■ **PROVIDED PASSAGE**
Database Design

Datalinx AI uses PostgreSQL as its primary system database. This document covers the database architecture, schema design, and data modeling patterns.

Database Architecture

System Database vs Data Warehouse

Datalinx AI uses two distinct data storage systems:

Database	Purpose	Technology
System Database	Platform metadata, configuration, user data	PostgreSQL
Data Warehouse	Customer's transformed data	Databricks, Snowflake, BigQuery

Schema Design

Multi-Tenant Schema Isolation

Each organization has a dedicated PostgreSQL schema:

-- Platform schema (shared)

■ **EXERCISE AIM**
Which three technologies does the database design passage above list for the data warehouse?

■ **EXTRACTED INFORMATION**

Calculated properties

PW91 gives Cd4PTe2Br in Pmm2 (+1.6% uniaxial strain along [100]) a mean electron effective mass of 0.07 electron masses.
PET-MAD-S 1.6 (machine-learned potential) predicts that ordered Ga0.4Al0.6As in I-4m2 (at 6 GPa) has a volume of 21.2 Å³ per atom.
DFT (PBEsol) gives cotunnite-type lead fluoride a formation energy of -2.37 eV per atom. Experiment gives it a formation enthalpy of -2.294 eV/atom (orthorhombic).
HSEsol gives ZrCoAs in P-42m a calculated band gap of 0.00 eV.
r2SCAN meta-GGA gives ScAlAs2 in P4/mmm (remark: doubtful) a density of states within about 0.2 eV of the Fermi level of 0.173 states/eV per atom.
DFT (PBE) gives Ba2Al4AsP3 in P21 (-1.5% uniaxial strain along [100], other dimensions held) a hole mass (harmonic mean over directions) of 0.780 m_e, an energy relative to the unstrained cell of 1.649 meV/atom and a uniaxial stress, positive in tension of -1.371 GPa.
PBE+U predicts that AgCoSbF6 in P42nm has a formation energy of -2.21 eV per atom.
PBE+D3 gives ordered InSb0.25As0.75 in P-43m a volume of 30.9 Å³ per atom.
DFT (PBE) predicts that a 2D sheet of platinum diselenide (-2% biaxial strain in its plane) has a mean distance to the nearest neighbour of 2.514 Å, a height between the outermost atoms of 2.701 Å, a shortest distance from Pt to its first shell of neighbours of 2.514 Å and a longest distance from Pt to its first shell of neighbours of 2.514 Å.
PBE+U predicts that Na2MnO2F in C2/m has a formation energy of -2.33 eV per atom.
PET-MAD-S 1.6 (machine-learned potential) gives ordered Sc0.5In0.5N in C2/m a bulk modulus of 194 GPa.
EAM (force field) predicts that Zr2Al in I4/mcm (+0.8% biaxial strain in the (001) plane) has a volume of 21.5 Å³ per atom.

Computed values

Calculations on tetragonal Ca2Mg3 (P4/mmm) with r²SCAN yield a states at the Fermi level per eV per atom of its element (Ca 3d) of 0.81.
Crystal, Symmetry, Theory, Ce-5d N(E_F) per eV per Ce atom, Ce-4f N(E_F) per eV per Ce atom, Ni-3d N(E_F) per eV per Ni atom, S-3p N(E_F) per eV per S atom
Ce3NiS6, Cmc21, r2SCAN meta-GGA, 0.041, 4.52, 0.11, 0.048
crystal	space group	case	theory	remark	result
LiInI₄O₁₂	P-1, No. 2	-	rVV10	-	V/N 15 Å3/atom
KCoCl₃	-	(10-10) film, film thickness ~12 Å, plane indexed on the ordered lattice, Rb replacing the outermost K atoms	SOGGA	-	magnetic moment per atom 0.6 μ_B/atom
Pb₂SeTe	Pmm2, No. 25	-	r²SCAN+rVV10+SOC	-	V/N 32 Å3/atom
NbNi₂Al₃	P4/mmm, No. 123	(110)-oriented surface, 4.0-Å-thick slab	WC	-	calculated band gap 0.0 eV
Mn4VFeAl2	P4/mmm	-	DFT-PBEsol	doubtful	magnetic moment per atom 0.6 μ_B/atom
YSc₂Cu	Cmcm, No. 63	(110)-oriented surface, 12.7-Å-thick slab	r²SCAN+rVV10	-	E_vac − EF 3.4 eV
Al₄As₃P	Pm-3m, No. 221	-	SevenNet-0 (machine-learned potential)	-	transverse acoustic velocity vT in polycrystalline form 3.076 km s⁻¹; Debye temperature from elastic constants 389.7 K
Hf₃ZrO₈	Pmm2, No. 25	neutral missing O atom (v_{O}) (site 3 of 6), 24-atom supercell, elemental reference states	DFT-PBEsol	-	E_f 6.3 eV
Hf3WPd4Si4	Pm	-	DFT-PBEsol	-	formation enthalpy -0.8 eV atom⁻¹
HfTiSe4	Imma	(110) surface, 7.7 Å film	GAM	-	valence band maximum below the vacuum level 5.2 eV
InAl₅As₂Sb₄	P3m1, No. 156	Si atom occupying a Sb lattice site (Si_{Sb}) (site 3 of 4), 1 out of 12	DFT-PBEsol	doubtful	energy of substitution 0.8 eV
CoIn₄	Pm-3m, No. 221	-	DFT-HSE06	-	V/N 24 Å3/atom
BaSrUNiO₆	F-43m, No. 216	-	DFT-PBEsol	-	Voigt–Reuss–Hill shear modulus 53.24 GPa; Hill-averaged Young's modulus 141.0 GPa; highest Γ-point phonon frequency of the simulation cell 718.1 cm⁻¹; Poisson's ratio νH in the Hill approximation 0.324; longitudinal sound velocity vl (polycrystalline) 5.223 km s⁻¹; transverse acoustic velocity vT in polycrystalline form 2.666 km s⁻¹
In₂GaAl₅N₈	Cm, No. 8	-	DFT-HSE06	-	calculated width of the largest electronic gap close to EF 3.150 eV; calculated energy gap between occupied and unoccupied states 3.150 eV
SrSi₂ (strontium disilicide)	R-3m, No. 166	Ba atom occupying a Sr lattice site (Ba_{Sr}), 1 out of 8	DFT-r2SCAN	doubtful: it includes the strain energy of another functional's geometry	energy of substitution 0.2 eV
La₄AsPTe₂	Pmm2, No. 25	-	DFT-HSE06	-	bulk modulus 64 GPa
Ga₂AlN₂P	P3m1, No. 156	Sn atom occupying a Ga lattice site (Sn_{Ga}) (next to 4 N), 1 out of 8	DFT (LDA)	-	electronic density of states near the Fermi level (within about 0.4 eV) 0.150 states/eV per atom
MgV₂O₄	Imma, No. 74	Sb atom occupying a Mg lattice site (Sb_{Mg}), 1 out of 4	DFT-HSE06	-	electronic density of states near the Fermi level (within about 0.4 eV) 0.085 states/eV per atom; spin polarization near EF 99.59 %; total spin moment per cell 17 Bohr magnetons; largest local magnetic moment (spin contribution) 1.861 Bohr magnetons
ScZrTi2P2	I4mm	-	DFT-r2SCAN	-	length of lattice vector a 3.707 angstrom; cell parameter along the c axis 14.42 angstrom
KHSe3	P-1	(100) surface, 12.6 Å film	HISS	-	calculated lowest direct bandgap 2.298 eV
* * *
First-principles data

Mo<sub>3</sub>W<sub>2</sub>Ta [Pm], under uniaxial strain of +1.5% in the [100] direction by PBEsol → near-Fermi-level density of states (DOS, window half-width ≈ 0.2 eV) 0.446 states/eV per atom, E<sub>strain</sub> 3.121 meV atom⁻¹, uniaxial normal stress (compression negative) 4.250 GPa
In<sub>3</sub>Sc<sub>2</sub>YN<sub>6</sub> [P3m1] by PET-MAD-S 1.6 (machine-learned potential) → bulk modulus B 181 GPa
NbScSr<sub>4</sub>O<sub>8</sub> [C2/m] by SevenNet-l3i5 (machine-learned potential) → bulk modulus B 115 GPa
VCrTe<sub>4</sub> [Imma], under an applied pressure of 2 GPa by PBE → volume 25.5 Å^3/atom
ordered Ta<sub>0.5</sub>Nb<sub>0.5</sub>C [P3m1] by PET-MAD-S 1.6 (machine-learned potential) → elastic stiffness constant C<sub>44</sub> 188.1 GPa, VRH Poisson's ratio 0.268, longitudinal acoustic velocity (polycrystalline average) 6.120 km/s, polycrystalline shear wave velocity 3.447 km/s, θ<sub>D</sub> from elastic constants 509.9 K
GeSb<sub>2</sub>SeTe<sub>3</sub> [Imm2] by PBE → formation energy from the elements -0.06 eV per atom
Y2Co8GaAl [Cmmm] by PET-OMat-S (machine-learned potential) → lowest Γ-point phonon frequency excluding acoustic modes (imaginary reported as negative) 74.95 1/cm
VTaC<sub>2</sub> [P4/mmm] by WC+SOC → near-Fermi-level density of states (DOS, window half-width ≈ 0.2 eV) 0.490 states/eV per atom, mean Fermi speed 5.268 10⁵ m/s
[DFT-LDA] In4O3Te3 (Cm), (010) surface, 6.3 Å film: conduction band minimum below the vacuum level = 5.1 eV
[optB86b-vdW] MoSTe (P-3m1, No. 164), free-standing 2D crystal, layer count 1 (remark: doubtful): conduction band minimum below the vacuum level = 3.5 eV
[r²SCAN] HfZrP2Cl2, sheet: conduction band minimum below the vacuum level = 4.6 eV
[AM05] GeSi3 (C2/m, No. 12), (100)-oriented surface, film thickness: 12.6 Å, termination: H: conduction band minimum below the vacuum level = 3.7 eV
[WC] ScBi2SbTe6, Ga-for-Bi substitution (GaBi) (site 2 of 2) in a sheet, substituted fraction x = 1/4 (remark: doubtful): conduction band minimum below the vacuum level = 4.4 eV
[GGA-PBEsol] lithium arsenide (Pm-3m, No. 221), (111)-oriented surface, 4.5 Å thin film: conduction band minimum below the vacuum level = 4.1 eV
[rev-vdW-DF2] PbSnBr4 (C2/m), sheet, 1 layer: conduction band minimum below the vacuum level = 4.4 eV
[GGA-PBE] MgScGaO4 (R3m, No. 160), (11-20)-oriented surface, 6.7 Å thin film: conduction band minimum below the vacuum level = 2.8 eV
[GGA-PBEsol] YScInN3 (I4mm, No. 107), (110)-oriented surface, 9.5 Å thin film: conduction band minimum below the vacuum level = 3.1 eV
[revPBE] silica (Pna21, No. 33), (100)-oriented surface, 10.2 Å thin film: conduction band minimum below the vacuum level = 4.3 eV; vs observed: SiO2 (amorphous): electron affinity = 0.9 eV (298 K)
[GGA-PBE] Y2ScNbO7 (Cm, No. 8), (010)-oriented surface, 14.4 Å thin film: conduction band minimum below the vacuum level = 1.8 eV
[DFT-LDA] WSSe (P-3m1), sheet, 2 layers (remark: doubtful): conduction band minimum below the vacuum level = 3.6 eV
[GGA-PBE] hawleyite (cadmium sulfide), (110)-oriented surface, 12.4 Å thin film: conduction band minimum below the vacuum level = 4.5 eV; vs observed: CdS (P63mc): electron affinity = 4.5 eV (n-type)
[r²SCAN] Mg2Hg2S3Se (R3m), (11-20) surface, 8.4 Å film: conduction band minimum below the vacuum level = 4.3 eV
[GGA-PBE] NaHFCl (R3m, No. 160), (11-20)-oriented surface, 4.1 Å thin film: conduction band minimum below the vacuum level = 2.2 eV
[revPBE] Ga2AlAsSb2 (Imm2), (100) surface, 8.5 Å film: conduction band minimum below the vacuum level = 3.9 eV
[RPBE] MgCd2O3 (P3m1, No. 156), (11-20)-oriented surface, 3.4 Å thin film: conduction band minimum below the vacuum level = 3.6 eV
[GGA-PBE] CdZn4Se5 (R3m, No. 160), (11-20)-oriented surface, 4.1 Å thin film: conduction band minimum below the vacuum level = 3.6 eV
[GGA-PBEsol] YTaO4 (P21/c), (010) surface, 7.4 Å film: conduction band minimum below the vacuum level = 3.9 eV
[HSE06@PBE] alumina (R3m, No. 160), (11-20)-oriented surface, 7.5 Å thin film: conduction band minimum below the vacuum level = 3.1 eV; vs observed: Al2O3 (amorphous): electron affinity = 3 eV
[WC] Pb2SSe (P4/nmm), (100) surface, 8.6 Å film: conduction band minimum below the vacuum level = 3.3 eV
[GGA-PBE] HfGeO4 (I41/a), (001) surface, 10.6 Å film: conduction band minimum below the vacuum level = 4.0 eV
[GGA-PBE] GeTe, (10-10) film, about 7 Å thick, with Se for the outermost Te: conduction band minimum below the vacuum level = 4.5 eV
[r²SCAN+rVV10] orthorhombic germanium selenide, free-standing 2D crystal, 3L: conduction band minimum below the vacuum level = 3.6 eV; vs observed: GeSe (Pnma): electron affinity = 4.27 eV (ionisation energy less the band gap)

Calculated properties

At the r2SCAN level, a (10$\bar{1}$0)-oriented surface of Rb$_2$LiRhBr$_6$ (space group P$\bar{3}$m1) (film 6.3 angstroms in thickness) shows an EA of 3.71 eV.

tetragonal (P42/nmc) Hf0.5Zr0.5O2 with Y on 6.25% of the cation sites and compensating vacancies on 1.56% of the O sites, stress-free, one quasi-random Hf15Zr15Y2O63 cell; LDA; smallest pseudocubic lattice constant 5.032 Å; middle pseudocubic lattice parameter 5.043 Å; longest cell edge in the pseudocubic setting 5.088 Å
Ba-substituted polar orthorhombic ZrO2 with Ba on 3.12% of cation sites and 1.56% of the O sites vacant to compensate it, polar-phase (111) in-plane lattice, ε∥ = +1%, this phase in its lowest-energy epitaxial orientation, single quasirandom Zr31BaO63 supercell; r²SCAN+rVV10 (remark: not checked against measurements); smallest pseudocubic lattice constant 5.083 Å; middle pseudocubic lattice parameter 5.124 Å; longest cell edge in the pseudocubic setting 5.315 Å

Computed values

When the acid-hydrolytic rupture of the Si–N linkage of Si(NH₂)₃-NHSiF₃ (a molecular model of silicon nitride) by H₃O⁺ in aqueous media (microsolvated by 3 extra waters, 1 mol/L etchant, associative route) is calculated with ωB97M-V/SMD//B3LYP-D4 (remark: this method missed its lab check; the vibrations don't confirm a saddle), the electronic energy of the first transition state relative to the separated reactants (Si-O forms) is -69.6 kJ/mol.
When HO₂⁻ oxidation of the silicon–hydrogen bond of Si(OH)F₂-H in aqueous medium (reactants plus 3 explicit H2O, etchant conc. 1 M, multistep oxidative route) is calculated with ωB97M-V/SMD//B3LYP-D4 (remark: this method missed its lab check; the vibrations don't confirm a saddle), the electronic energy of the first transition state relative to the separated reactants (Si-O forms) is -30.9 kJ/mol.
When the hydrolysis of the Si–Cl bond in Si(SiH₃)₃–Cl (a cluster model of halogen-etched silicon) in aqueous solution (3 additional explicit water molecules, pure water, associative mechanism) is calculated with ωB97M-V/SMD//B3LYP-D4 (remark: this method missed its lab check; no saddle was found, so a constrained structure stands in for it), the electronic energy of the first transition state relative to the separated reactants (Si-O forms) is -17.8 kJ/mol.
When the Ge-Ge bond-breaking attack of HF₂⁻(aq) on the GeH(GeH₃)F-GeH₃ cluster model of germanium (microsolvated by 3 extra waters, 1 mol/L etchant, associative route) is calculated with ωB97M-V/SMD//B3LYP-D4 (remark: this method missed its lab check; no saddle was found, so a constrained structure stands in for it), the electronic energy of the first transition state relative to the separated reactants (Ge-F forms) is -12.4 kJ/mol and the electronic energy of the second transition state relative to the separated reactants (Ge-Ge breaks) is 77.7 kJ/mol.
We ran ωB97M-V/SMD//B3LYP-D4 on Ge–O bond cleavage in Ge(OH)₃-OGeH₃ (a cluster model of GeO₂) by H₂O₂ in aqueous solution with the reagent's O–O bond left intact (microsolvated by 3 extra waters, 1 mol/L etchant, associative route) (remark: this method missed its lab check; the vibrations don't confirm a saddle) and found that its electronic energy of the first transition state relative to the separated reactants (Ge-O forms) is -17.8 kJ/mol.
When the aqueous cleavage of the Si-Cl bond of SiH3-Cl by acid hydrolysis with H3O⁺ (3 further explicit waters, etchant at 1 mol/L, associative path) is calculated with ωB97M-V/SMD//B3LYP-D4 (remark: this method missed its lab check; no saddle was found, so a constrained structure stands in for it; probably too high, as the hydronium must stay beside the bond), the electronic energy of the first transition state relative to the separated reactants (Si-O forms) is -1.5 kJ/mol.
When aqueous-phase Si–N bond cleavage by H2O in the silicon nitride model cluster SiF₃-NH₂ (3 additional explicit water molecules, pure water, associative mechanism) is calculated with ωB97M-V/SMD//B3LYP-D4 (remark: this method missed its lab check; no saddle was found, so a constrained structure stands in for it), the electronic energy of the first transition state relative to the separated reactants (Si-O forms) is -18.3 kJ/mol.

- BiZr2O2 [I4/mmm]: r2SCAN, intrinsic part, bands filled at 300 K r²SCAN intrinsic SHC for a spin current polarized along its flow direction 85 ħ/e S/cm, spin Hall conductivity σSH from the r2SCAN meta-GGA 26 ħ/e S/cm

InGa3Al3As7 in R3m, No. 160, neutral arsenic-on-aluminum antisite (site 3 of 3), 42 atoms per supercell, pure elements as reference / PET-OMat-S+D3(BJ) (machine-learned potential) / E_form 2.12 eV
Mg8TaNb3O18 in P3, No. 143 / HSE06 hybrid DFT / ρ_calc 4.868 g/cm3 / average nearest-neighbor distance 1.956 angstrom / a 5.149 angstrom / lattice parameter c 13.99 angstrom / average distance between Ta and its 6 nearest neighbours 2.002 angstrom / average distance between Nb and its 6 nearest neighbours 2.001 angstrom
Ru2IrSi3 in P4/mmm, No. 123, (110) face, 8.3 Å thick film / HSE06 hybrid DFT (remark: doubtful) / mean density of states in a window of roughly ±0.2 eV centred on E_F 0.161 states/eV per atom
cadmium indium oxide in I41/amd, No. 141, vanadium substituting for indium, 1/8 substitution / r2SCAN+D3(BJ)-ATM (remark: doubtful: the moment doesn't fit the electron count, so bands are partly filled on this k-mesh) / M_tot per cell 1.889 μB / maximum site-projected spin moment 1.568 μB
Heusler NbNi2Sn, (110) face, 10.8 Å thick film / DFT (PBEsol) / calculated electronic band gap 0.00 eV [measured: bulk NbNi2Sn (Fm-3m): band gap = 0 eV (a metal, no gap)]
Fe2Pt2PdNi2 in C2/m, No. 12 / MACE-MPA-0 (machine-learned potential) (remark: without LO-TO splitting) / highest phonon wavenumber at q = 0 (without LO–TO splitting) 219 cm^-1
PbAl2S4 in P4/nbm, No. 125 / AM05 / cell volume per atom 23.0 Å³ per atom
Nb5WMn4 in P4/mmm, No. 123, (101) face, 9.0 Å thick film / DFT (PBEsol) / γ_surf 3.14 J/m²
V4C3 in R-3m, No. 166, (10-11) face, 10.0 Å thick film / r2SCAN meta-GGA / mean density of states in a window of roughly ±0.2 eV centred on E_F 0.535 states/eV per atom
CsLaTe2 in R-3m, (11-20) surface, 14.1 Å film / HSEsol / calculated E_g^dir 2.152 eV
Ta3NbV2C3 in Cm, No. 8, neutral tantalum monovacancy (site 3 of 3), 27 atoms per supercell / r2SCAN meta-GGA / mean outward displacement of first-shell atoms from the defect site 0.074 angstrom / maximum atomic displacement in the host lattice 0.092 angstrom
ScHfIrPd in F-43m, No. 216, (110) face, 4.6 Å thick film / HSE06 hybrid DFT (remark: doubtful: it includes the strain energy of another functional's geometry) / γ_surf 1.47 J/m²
...
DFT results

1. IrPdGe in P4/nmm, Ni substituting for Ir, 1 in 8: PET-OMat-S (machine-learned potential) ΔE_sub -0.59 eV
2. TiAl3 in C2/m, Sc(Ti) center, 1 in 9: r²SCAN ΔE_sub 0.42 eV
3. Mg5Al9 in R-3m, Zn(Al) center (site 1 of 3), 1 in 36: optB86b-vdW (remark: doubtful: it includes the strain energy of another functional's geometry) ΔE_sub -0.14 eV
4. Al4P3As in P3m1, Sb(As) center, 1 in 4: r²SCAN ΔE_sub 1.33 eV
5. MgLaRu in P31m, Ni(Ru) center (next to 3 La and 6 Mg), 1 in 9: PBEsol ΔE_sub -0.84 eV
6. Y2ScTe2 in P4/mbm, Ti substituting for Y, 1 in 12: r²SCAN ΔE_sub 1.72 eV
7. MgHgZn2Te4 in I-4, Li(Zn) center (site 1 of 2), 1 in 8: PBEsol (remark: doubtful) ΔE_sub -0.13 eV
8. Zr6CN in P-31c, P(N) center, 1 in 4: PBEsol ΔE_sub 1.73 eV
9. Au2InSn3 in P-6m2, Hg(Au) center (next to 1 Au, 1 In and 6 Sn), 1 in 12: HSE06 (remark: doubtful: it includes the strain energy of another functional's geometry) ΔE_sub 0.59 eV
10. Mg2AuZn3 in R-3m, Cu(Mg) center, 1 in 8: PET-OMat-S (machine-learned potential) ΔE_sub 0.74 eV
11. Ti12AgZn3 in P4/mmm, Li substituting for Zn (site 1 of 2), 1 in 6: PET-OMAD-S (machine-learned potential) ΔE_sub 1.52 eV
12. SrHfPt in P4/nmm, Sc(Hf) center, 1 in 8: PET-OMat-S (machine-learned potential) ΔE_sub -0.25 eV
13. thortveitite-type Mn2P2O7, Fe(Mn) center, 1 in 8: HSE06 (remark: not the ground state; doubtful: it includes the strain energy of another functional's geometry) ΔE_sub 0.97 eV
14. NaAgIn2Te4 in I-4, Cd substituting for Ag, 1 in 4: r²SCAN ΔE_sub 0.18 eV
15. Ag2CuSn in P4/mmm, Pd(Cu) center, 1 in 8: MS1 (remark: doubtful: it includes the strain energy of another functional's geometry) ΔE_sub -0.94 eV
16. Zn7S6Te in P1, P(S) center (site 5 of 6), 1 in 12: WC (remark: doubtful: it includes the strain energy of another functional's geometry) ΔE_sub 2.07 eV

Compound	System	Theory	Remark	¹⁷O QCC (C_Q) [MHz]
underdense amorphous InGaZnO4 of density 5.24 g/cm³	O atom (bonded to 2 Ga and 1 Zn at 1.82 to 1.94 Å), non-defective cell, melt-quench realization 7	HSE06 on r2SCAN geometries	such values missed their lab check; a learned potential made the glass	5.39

■ **TASK SOLUTION**
Databricks, Snowflake, and BigQuery.